Yesterday was another back breaking and knee hurting day of getting ready for the move. This time the target was the Video/DVD/CD shelf and the book shelves. I went through the videos and DVDs and put the ones that belonged to me and I wanted to keep in one place, the ones that belonged to me that I didn’t want to keep in the garbage, and the rest in semi-categorized piles for Vicki to sort out. The biggest problem was the stuff oriented to little kids. The real crap like “Babysitters Club” and like was tossed, and the quality and semi-quality stuff like Disney movies was kept. The second biggest problem was the pile of about 15 unlabelled tapes. Most of them have been kicking around unlabelled since I moved in here 9 years ago, and Vicki has been saying for the past 9 years “I’m going to watch them and label them”, but of course nobody ever gets around to it.

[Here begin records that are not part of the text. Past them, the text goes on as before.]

Ga 10.562 -1.57 -4.478
Ga 12.958 -4.345 -4.425
Ga 4.726 -1.495 -4.407
Ga 7.137 1.501 -4.411
Mo 5.021 -7.177 -4.327
Ga 4.662 4.482 -4.326
Ga 6.355 -5.078 -3.711
Bi 2.945 -0.048 -2.973
Bi 8.86 -0.03 -2.975
P 5.962 2.999 -3.005
Bi 2.998 -5.906 -2.901
Bi 8.873 -5.876 -2.942
P 5.823 -2.923 -2.86
P 11.764 -2.93 -2.917
Ga 4.456 1.781 -1.665
Ga 10.334 -9.986 -1.473
Ga 10.333 -4.14 -1.453
Ga 7.344 -1.736 -1.454
Ga 10.285 1.759 -1.508
Ga 7.495 -7.672 -1.428
Ga 4.291 -4.024 -1.405
Ga 1.38 -1.657 -1.413
Ga 7.282 4.252 -1.412
Bi 5.919 -5.841 -0.113
Bi 5.854 0.062 -0.069
P 8.834 2.985 -0.09
P 8.907 -8.838 0.041
P 8.833 -2.94 -0.041
P 2.864 -2.838 0.022
Ga 7.663 1.508 1.347
Ga 7.592 -4.364 1.42
Ga 10.018 -1.464 1.405
Ga 10.047 -7.339 1.494
Ga 4.052 -1.328 1.452
P 8.802 0.022 2.798
P 8.808 -5.829 2.859
Bi 5.846 -2.849 2.859

Mo in place of one Ga atom (Bi12Ga23MoP12, atomic moments summing to 0.9 μB), loosely relaxed in r2SCAN+rVV10:
48
Lattice="2.9387 -8.8161 -5.7886 2.9387 8.8161 -5.7886 8.8161 -2.9387 5.7886" pbc="T T T"
Bi 5.871 -0.015 -11.523
Bi 5.882 -2.945 -8.676
P 8.811 0.019 -8.64
Ga 4.376 -4.693 -7.249
Ga 7.344 -1.195 -7.211
Ga 4.376 1.184 -7.224
P 5.85 -5.917 -5.82
Bi 8.802 -2.962 -5.767
P 5.868 0.002 -5.802
Ga 7.076 1.469 -4.364
Ga 4.701 4.422 -4.351
Mo 4.745 -7.35 -4.318
Ga 7.015 -4.447 -4.337
Ga 12.912 -4.445 -4.333
Ga 4.692 -1.468 -4.35
Ga 10.569 -1.465 -4.342
Bi 2.941 -5.879 -2.893
Bi 8.821 -5.879 -2.897
P 5.878 -2.933 -2.906
P 11.749 -2.949 -2.91
Bi 2.945 0 -2.899
Bi 8.818 0 -2.898
P 5.907 2.958 -2.939
Ga 10.29 -4.126 -1.451
Ga 4.428 1.797 -1.499
Ga 10.288 1.759 -1.453
Ga 7.349 4.151 -1.464
Ga 10.287 -10.001 -1.436
Ga 7.393 -7.655 -1.43
Ga 4.43 -4.113 -1.445
Ga 7.341 -1.756 -1.444
Ga 1.475 -1.744 -1.434
P 8.856 -8.823 0.02
Bi 5.905 -5.879 -0.011
Bi 11.746 -5.884 0.004
P 2.94 -2.94 -0.015
P 8.819 -2.944 -0.018
Bi 5.862 0.011 -0.033
Bi 11.743 0.012 0.01
P 8.806 2.933 -0.025
Ga 7.633 -4.39 1.444
Ga 4.084 -1.429 1.432
Ga 7.616 1.468 1.429
Ga 9.989 -7.334 1.481
Ga 9.991 -1.485 1.452
P 8.804 -5.846 2.901
Bi 5.879 -2.904 2.872
P 8.798 -0.013 2.88

Mo in place of one Ga atom (Bi12Ga23MoP12, charge +2, atomic moments summing to 1 μB), loosely relaxed in r2SCAN+rVV10:
48
Lattice="2.9387 -8.8161 -5.7886 2.9387 8.8161 -5.7886 8.8161 -2.9387 5.7886" pbc="T T T"
Bi 5.881 0.012 -11.489
Bi 5.882 -2.947 -8.687
P 8.863 -0.029 -8.618
Ga 4.361 -4.695 -7.28
Ga 7.332 -1.197 -7.218
Ga 4.363 1.181 -7.231
P 5.862 -5.889 -5.854
Bi 8.793 -2.963 -5.779
P 5.87 0.002 -5.803
Bi 8.832 2.911 -5.767
Ga 4.682 -1.471 -4.372
Ga 10.559 -1.464 -4.359
Ga 7.032 1.475 -4.351
Ga 4.705 4.427 -4.365
Mo 4.783 -7.348 -4.308
Ga 12.905 -4.456 -4.315
Ga 7.017 -4.434 -4.34
Bi 2.942 -5.894 -2.912
Bi 8.832 -5.865 -2.918
P 5.868 -2.944 -2.91
P 11.747 -2.943 -2.924
Bi 2.946 -0.002 -2.93
Bi 8.85 0.022 -2.901
P 5.878 2.957 -2.925
Ga 10.278 -4.104 -1.471
Ga 7.331 -1.732 -1.474
Ga 4.411 1.76 -1.515
Ga 10.287 1.802 -1.464
Ga 7.339 4.145 -1.465
Ga 10.293 -9.983 -1.428
Ga 7.404 -7.612 -1.433
Ga 4.43 -4.109 -1.445
Ga 1.494 -1.711 -1.428
P 8.853 -8.809 0.029
Bi 11.747 -5.881 -0.033
P 2.954 -2.932 -0.014
P 8.823 -2.924 -0.038
Bi 5.88 0.03 -0.041
Bi 11.734 0.017 -0.001
P 8.808 2.946 -0.026
Ga 9.994 -7.291 1.45
Ga 7.642 -4.367 1.426
Ga 9.981 -1.468 1.433
Ga 4.132 -1.43 1.405
Ga 7.629 1.474 1.428
P 8.826 -5.831 2.905
Bi 5.89 -2.913 2.885
P 8.792 -0.018 2.87

Mo in place of one Ga atom (Bi12Ga23MoP12, charge +1, atomic moments summing to 1.8 μB), relaxed in HSE06:
48
Lattice="2.9387 -8.8161 -5.7886 2.9387 8.8161 -5.7886 8.8161 -2.9387 5.7886" pbc="T T T"
Bi 5.896 0.034 -11.483
Bi 5.885 -2.948 -8.689
Bi 5.851 2.924 -8.715
P 8.843 -0.051 -8.62
Ga 4.363 -4.675 -7.264
Ga 7.323 -1.225 -7.2
Ga 4.361 1.172 -7.221
P 5.871 -5.882 -5.844
Bi 8.804 -2.972 -5.768
P 5.869 0.007 -5.804
P 11.769 -0.004 -5.767
Ga 4.685 -1.463 -4.353
Mo 4.807 -7.334 -4.287
Ga 7.034 -4.436 -4.322
Ga 12.92 -4.438 -4.317
Ga 10.544 -1.464 -4.337
Ga 7.075 1.463 -4.35
Ga 4.697 4.412 -4.347
Bi 8.822 -5.886 -2.901
P 5.868 -2.933 -2.911
P 11.738 -2.948 -2.911
Bi 2.931 -0.004 -2.92
Bi 8.812 0.004 -2.893
P 5.89 2.946 -2.921
Ga 4.424 -4.137 -1.463
Ga 10.277 -4.129 -1.453
Ga 7.337 -1.75 -1.452
Ga 4.414 1.748 -1.51
Ga 10.288 1.75 -1.455
Ga 7.34 4.138 -1.453
Ga 10.279 -9.99 -1.439
Ga 7.375 -7.621 -1.426
Ga 1.487 -1.718 -1.421
Bi 5.886 -5.874 0.005
Bi 11.75 -5.871 -0.007
P 2.942 -2.948 -0.012
P 8.812 -2.94 -0.021
Bi 5.878 0.024 -0.033
Bi 11.749 0.018 0.006
P 8.819 2.938 -0.022
Ga 9.983 -7.304 1.444
Ga 7.635 -4.394 1.44
Ga 9.998 -1.477 1.436
Ga 4.131 -1.447 1.402
Ga 7.624 1.476 1.433
P 8.813 -5.839 2.918
Bi 5.884 -2.929 2.891
P 8.8 -0.016 2.877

And since our VCR is currently doing this weird “flash of death” thing, we can’t watch them now. So they’re stored away where they’ll go another 9 years without anybody looking at them. Oh well, such is life.

After all the fun of the video collection, I moved onto the rest of the book shelves. It’s amazing what crap gets tucked into our bookshelves and forgotten. I found a girl’s swimsuit in a plastic bag with original price tags on it. I found plates and knives and forks. I found old board games that nobody has played in 10 years. Lest anybody think I’m picking on everybody else, I also found about a dozen print outs of manuals and installation instructions for computer programs that I’d obviously meant to get back to later and never did, all tucked in random parts of the bookshelf. I found school binders full of blank paper. I kept a stack about two feet high of various types of blank paper, but threw out a shocking amount. I found one of our missing copies of “Pronounced Cathouse.org” (sorry, I don’t have the actual title in front of me – I think it was a take off of a Lynryd Skyrnd album cover), which is a priceless treasure.

All in all, I think I filled up about 6 or 7 garbage bags. I also threw out a gigantic Sun workstation monitor that I borrowed from work (if anybody asks for it, I’ll claim I dropped it when moving it, which I came close to at least twice) a Mac LC-III and two old SCSI drives, and two bird gyms. And we moved a van load of boxes and two computers to the new place.

Vicki, besides doing the incredibly angst-full job of sorting videos, also worked hard up in Stevie’s room. I believe that the last time Stevie’s room was cleaned up, it was done by a chap named “Hercules”. I wouldn’t have taken on that job for any price.

Damn you, Linode

For the second weekend in a row, my linode node has died. This time, the linode.com web site is down as well. From what I can glean from the linode IRC channel (which isn’t on linode), about half of their servers are dead to the world.

For me, that means no outgoing email, no mailing lists, and of course my hosted web sites including navaid.com are all down. This sucks.

Last week’s outage was caused because some clueless tech at ThePlanet, which is the colo where their servers live, moved some power connections around (after being explicity told not to touch anything) and overloaded a power supply. That took several hours to resolve.

Update
It’s up again, after only 6 hours. Geez, this sucks.

Man, I’m tired

I spent the afternoon cleaning up the basement. Or rather, I’d planned to clean up the basement, and what I managed was the two computer desks and a tiny bit of the bookshelves. I filled up about 4 garbage bags and a recycling bin. I’ve got two boxes of books and CDs and the Windows box to go to the new house. Oh, and one of the computer desks can go.

I’ve put a monitor back on my Linux server (since it’s not needed on the Windows box right now), and I’m posting this using elinks. Kind of weird.

I can see the progress, but unfortunately I can also feel the pain in my knees and legs, and also all the work left to be done. It’s so discouraging. I feel like I’m going to have to take a week off work just to get the house good enough to list, and then another week to get ready to move.